Citizen panel touts creation of ethics board

A citizen committee this week recommended the creation of a formal code of ethics for the city, as well as a five-person ethics board with the power to subpoena witnesses and documents.

The recommendation follows a year of study by an advisory committee comprised of Charles Schimd, longtime community activist; Jim O’Connor, former King County hearing examiner; and Bob Schoonmaker, owner of the Chandlery.

The recommendations were “not motivated by members of our committee, or those to whom we spoke, by specific complaints of (un)ethical behaivior,” Schmid said, writing for the committee in an introductory report.

Rather, he said, the provisions would give city employees a means to avoid improper behavior by seeking advisory opinions from the board, and give citizens a fair avenue should concerns arises.

“It is of course impossible to predict when such cases will arise on Bainbridge Island,” Schmid wrote, “but the city should be prepared.”

The draft program is based largely on similar provisions used by the city of Denver, Colo., as well as codes in the cities of Lakewood and Marysville, and King County. It includes rules governing the acceptance of gifts, outside employment, and other potential conflicts of interest; “major contractors” seeking to do business with the city would be required to disclose potential conflicts of their own.

The program would establish a formal hearing process for complaints against elected city officials, administrators and rank-and-file workers. Those found to have committed an ethical breach would be subject to private or public reprimand or censure by the council, termination or other sanction. Elected officials could not be removed from office.

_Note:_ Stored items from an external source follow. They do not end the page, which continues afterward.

When the (100) surface of CsBi2F7 (Cmmm) (10.9 Å film) is calculated with DFT-HSE06, the calculated band gap is 4.8 eV.

When the TiWNi₂Si₂ (0 1 0) surface (P2₁/m) (thickness t = 3.6 Å) is calculated with HISS, the calculated band gap is 0.0 eV.

When a 2D form of TiTe₅ (Cmcm) (1L nanosheet) is calculated with HSE06+D3(BJ), the calculated band gap is 0.0 eV.

We ran DD-r2SCANH on zinc-blende BePo (F-43m) and found that its calculated band gap is 2.5 eV.

We ran r2SCAN+D3(BJ) on As₃Se₄ (C2/m) and found that its calculated band gap is 0.0 eV.

We ran DFT-HSE06 on a (100) slab of ScHfSn (~8 Å slab cut parallel to {110} of the tetragonal parent structure, with Ti occupying the outermost Sc sites) and found that its calculated band gap is 0.0 eV.

We ran r2SCAN+D3(BJ) on the Y₄HfRh₅ (1 1 0) surface (P4/mmm) (thickness t = 7.0 Å) and found that its calculated band gap is 0.0 eV.

We ran DFT-HSE06 on CoFCl (P2₁/m) and found that its calculated band gap is 4.4 eV.

When CoPtSn₈ (C222) is calculated with BLYP, the calculated band gap is 0.0 eV.

When Pd₃Cu₃Au₂ (Cmmm) is calculated with DFT-HSE06, the calculated band gap is 0.0 eV.

We ran DFT-HSE06 on TiCu₃ (P6₃/mmc) and found that its calculated band gap is 0.0 eV.

When the Mn₅Ga₆ (0 1 0) surface (Immm) (thickness t = 9.2 Å) is calculated with DFT-HSE06, the calculated band gap is 0.0 eV.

Of the five-person ethics board, two members would be appointed by the mayor, two by the council, and one by the city administrator.

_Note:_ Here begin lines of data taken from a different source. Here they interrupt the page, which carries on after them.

Sr2AgGa3Al4 in P-4m2, Cd-on-Ag substitution (CdAg), 1 in 4; r2SCAN+SOC; N(E) within ~0.4 eV of EF: 0.238 states/eV per atom
Sr3LiAu2Sn3 in R32; r2SCAN; N(E) within ~0.4 eV of EF: 0.313 states/eV per atom
Sr2MnPt7P3 in F222, B-on-P substitution (BP) (4-fold site), 1 in 6; r2SCAN; N(E) within ~0.4 eV of EF: 0.408 states/eV per atom; spin polarisation near the Fermi level: 5.84 %; total spin moment per cell: 9.796 μ_B; maximum atom-resolved spin moment: 4.370 μ_B
CoNi3Cu4 in P4mm, Cd-on-Cu substitution (CdCu) (site 2 of 3), 1 in 16; r2SCAN; N(E) within ~0.4 eV of EF: 0.639 states/eV per atom; spin polarisation near the Fermi level: -52.23 %; total spin moment per cell: 14.43 μ_B; maximum atom-resolved spin moment: 2.003 μ_B
Ti6Al2N in P-3m1; PBEsol; N(E) within ~0.4 eV of EF: 0.991 states/eV per atom
W3O8 in P2/c; r2SCAN+SOC; N(E) within ~0.4 eV of EF: 0.383 states/eV per atom
BaIn6Al2 in P4/mmm; PBEsol; N(E) within ~0.4 eV of EF: 0.516 states/eV per atom; highest zone-center phonon frequency of the computed cell: 307.6 cm-1
Ti9Ge2Te16 in Cm, close pair; HSE06; N(E) within ~0.4 eV of EF: 0.312 states/eV per atom
Cu2I3 in Cc; GFN1-xTB (tight binding); N(E) within ~0.4 eV of EF: 1.701 states/eV per atom
Mg2Sc6N in Fm-3m, neutral antisite Mg on the Sc sublattice (MgSc), 36-atom cell; r2SCAN; N(E) within ~0.4 eV of EF: 0.925 states/eV per atom
Ti6CuTe2 in P-62m; PBEsol; N(E) within ~0.4 eV of EF: 0.884 states/eV per atom
FeAgCuO4 in C2/c, Na-on-Ag substitution (NaAg), 1 in 4; v2-sregTM; N(E) within ~0.4 eV of EF: 0.379 states/eV per atom; spin polarisation near the Fermi level: -66.59 %; total spin moment per cell: 7.983 μ_B; maximum atom-resolved spin moment: 1.937 μ_B
Hf3MoFe8 in Cm, neutral Hf vacancy (next to 12 Fe, 1 Hf and 3 Mo), 36-atom cell; BEEF-vdW (remark: doubtful); N(E) within ~0.4 eV of EF: 1.005 states/eV per atom; spin polarisation near the Fermi level: -4.48 %; total spin moment per cell: 35.11 μ_B; maximum atom-resolved spin moment: 1.785 μ_B
Pd7Cu3 in C2/m, neutral O interstitial, 30-atom cell; r2SCAN+D3(BJ); N(E) within ~0.4 eV of EF: 0.938 states/eV per atom
Ca4In2O in I41/amd; OFR2; N(E) within ~0.4 eV of EF: 0.327 states/eV per atom
HfZr2Ti4N7 in R3m; MS-B86bl; N(E) within ~0.4 eV of EF: 0.375 states/eV per atom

An ethics ordinance was proposed two years ago by Councilman Bill Knobloch, and immediately drew fire from city employees. One city planner went before the council to charge that Knobloch was carrying out a “vendetta” and wanted to use the ordinance to have him fired, a charge that Knobloch denied.

This week, Bainbridge Island Police Officers Guild president Scott Anderson questioned the need for the program. He also suggested that an attempt to impose such provisions on unionized employees would breach current agreements with the city’s two collective bargaining units.

“In principal, we don’t see an ethics ordinance being any sort of threat to members of the (guild),” Anderson said.

“We don’t conduct ourselves unethically, and have no plans to do so.

“I think there’s some good intentions there, but I’m not sure what problems it’s trying to solve,” he said. “There are already rules in the city, and guidelines that the police department operates under, that would preclude any unethical conduct.”

The program was referred to the council’s finance committee for review.